• _PROBLEM STATEMENT_
Pull out of the data below the stretch of lines bounded by the one containing "Se 1.951 1.127 2.893" and the one containing "One run is the wall time to compute the 6-atom", both bounds included, unchanged.

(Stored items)

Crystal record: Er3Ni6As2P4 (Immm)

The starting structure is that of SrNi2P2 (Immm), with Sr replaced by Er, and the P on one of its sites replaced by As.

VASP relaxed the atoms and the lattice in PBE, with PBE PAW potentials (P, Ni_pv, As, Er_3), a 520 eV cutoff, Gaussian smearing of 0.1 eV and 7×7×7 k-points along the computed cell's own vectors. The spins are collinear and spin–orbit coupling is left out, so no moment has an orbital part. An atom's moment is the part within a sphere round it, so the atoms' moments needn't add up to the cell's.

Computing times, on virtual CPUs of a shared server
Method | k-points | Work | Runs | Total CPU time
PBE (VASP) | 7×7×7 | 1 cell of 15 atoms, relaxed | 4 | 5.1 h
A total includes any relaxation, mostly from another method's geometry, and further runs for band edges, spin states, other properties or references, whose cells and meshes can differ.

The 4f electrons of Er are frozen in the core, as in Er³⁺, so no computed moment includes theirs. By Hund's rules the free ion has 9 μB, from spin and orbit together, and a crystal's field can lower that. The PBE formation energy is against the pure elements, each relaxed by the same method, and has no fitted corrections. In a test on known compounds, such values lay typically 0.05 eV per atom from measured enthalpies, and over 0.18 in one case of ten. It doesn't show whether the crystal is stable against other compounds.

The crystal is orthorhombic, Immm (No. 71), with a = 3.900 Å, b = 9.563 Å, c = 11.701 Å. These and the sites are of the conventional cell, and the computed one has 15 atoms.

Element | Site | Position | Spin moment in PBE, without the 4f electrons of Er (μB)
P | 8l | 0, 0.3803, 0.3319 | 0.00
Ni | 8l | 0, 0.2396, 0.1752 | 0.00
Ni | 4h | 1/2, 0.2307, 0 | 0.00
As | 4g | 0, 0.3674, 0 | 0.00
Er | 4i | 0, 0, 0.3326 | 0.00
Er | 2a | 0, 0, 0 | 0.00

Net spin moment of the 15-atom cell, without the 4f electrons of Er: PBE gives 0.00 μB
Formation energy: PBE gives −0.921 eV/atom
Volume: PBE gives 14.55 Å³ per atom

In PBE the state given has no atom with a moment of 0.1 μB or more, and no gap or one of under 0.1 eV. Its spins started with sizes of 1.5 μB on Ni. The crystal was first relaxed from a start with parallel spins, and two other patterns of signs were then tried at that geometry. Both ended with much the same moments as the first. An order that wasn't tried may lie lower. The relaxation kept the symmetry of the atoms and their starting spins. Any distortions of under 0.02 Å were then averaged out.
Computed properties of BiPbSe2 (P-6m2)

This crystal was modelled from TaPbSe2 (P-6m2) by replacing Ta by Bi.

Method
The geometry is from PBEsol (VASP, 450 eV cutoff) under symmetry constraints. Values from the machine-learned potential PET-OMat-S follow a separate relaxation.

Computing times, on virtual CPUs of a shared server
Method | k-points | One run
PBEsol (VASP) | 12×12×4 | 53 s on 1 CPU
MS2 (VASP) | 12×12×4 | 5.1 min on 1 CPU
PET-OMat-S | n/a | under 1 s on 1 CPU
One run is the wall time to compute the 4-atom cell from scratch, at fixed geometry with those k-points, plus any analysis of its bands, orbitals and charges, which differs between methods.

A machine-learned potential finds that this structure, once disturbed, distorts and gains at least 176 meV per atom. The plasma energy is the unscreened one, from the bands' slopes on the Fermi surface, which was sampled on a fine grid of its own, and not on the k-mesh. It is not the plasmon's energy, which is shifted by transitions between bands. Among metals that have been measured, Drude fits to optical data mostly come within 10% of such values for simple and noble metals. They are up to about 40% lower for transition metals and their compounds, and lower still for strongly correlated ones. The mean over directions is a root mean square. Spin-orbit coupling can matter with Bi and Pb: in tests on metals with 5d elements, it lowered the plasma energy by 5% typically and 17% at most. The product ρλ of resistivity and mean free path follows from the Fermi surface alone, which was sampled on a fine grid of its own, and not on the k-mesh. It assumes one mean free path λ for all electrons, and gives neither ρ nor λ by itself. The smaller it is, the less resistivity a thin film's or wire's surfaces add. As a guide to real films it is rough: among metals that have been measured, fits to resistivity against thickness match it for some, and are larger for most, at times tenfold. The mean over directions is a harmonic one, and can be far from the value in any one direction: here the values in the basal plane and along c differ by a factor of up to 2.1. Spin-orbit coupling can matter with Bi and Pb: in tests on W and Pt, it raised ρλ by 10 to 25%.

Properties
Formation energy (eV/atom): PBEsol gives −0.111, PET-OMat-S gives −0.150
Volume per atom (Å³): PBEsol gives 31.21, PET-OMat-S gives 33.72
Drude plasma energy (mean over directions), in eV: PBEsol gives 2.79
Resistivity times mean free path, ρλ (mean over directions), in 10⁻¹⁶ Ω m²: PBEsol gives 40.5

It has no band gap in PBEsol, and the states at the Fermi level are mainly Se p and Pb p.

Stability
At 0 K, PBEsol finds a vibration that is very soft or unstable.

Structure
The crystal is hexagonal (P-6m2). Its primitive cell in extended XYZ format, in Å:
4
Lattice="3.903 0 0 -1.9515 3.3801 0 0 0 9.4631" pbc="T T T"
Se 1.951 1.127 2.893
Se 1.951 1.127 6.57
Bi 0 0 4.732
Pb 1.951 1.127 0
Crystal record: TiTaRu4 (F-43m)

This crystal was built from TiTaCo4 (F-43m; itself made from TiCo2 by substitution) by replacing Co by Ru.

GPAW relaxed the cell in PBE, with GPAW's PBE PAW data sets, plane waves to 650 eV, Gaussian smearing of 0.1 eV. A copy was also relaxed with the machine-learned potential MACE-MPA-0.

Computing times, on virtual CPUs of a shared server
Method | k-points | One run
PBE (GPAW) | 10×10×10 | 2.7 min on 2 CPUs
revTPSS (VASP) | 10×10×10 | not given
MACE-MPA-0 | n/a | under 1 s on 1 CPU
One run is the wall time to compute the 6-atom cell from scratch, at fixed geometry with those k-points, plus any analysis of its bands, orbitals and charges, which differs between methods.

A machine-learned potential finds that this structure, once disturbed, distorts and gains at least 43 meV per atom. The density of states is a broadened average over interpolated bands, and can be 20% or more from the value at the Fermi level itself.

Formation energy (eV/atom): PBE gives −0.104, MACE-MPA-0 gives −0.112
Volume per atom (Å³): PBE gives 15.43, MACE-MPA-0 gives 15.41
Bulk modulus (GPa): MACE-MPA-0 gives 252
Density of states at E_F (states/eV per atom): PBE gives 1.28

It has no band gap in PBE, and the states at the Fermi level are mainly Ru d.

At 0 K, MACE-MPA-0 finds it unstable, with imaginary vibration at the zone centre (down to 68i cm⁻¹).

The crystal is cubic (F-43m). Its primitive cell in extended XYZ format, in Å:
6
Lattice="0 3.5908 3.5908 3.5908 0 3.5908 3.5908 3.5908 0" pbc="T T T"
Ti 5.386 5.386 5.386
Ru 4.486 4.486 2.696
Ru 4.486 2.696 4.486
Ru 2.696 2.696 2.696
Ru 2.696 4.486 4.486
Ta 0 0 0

• _RESULT_
Se 1.951 1.127 2.893
Se 1.951 1.127 6.57
Bi 0 0 4.732
Pb 1.951 1.127 0
Crystal record: TiTaRu4 (F-43m)

This crystal was built from TiTaCo4 (F-43m; itself made from TiCo2 by substitution) by replacing Co by Ru.

GPAW relaxed the cell in PBE, with GPAW's PBE PAW data sets, plane waves to 650 eV, Gaussian smearing of 0.1 eV. A copy was also relaxed with the machine-learned potential MACE-MPA-0.

Computing times, on virtual CPUs of a shared server
Method | k-points | One run
PBE (GPAW) | 10×10×10 | 2.7 min on 2 CPUs
revTPSS (VASP) | 10×10×10 | not given
MACE-MPA-0 | n/a | under 1 s on 1 CPU
One run is the wall time to compute the 6-atom cell from scratch, at fixed geometry with those k-points, plus any analysis of its bands, orbitals and charges, which differs between methods.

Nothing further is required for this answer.